Alexander Gnilitsky, Lesja Zajac
Институция нестабильных мыслей. Media-comfort
Dates 01 December 2006 — 10 January 2007
Address Stella Art Foundation
Skaryatinsky pereulok, 7

Stella Art Foundation exhibits a project of one of the most interesting Ukrainian contemporary art groups — Institution of Unstable Thoughts, founded in Kyiv in 1996. At present the group consists of Alexander Gnilitsky and Lesja Zajac.

Home interior may contain any number of things. However, just three things can suffice a minimal comfort. They are a chair, a book shelf and a chandelier. Or an armchair, a coffee table and a TV set/computer. Or, like in Institution of Unstable Thoughts’ installation — a sofa, a floor-lamp and a plaque. Put together they create a basis for the realization of essential functions of human life: body placement and visual perception (together with the object-spectacle itself).

Institution of Unstable Thoughts presents each of these things not only as a household and a designer object, but as a potential frame/screen for an artwork. One may sit and rest on a sofa, but at the same time the sofa exposes all its surfaces for the projection of unsteady abstract forms. A floor-lamp turns to be a light object, a visible surface of which, on the one hand, is a canvas with a floor-lamp image, and on the other hand, is a source of light, coming through the picture surface into outer space. As for a plaque, it is used as a screen for the many images of other plates, as if personifying generic memory of a plate as a kind of applied art.

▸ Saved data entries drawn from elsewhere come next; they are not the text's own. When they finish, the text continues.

First-principles data

r2SCAN+rVV10 predicts that GaAlNBi (space group Pmn21) has a lattice constant a of 3.196 Å, a lattice constant b of 9.443 Å, a lattice constant c of 5.261 Å, a density of 6.687 g/cm³ and a mean distance to the nearest neighbour of 2.129 Å.
r2SCAN gives In6PAs5 (space group C222) (remark: doubtful: the gap is so narrow that the bands may be inverted) a hole mass (harmonic mean over directions) of 0.046 m_e.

Computed values

| formula | symmetry | system | method | remark | result |
|---|---|---|---|---|---|
| calcium silver telluride CaAg2Te2 | P-3m1 | - | HSE06 | - | high-frequency relative permittivity 7.60; refractive index 2.76; optical birefringence 0.100; below-bandgap Fresnel reflectance 0.219; electronic polarizability 22.2 Å³ per formula unit |
| chromium vanadium oxide CrVO3 | R-3 | - | r2SCAN+U | - | rms vibrational amplitude of chromium along a single axis at T = 0 K 0.035 Å; rms vibrational amplitude of vanadium along a single axis at T = 0 K 0.036 Å; rms vibrational amplitude of oxygen along a single axis at T = 0 K 0.050 Å |
| scandium trifluoride (ScF3) | P6/mmm | electrons in the conduction band | HSE06 + spin-orbit coupling | - | 600 K Seebeck coefficient when doped to 1e+18 carriers per cubic centimeter -770 uV/K; 600 K Seebeck coefficient when doped to 1e+19 carriers per cubic centimeter -572 uV/K; 600 K Seebeck coefficient when doped to 1e+20 carriers per cubic centimeter -374 uV/K; 600 K Seebeck coefficient when doped to 1e+21 carriers per cubic centimeter -180 uV/K |
| BiAlAsO6 | P-31c | - | HSE06 + spin-orbit coupling | - | undoped electrical conductivity over relaxation time at room temperature 120 ×10¹⁸ per Ω m s; undoped electrical conductivity over relaxation time at 600 K 150 ×10¹⁸ per Ω m s; undoped electrical conductivity over relaxation time at 900 K 160 ×10¹⁸ per Ω m s |
| calcium gallate (CaGa2O4) | P2_1/c | - | r2SCAN | without LO-TO splitting | highest optical phonon frequency at Γ 770 cm-1 |
| silver zinc oxide Ag2ZnO4 | I4_1/a | - | r2SCAN | has imaginary modes; without LO-TO splitting | highest optical phonon frequency at Γ 599 cm-1 |
| zinc tin antimonide (ZnSnSb2) | I-42d | electrons in the conduction band | r2SCAN + spin-orbit coupling | The undoped crystal's own electrons and holes change the coefficient by 10 μV/K or more up to 10¹⁹ per cm³ at 600 K and up to 10¹⁹ at 900 K, and the second set's often at heavier doping and lower temperature too. Those values hang on the gap, and on giving electrons and holes the same relaxation time. r2SCAN usually makes a gap too narrow | 900 K Seebeck coefficient when doped to 1e+18 carriers per cubic centimeter -117 uV/K; 900 K Seebeck coefficient when doped to 1e+19 carriers per cubic centimeter -183 uV/K; 900 K Seebeck coefficient when doped to 1e+20 carriers per cubic centimeter -201 uV/K |
| ordered Hg0.5Zn0.5S | Pmn2_1 | - | r2SCAN | signs depend on the cell's orientation | lattice-mediated part of the Pockels coefficient r51 -6.23 pm/V; lattice-mediated part of the Pockels coefficient r13 -4.26 pm/V; lattice-mediated part of the Pockels coefficient r23 3.19 pm/V; lattice-mediated part of the Pockels coefficient r42 1.84 pm/V; lattice-mediated part of the Pockels coefficient r33 -0.03 pm/V |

Paul Valery once dreamt: “Just the way water, gas and electricity are delivered to our houses from somewhere far away to satisfy our wants in reply to minimal effort, visual and acoustic images will be delivered as well, appearing and disappearing at a simple motion of the hand...” With childlike spontaneity Institution of Unstable Thoughts makes the dream of constantly changeable world of living things come true. Their sophisticatedly plain secret materializes in objects-screens, putting into practice a sacred formula of art avant-garde: art into life. Or, speaking pragmatic present-day language — creates media-comfort.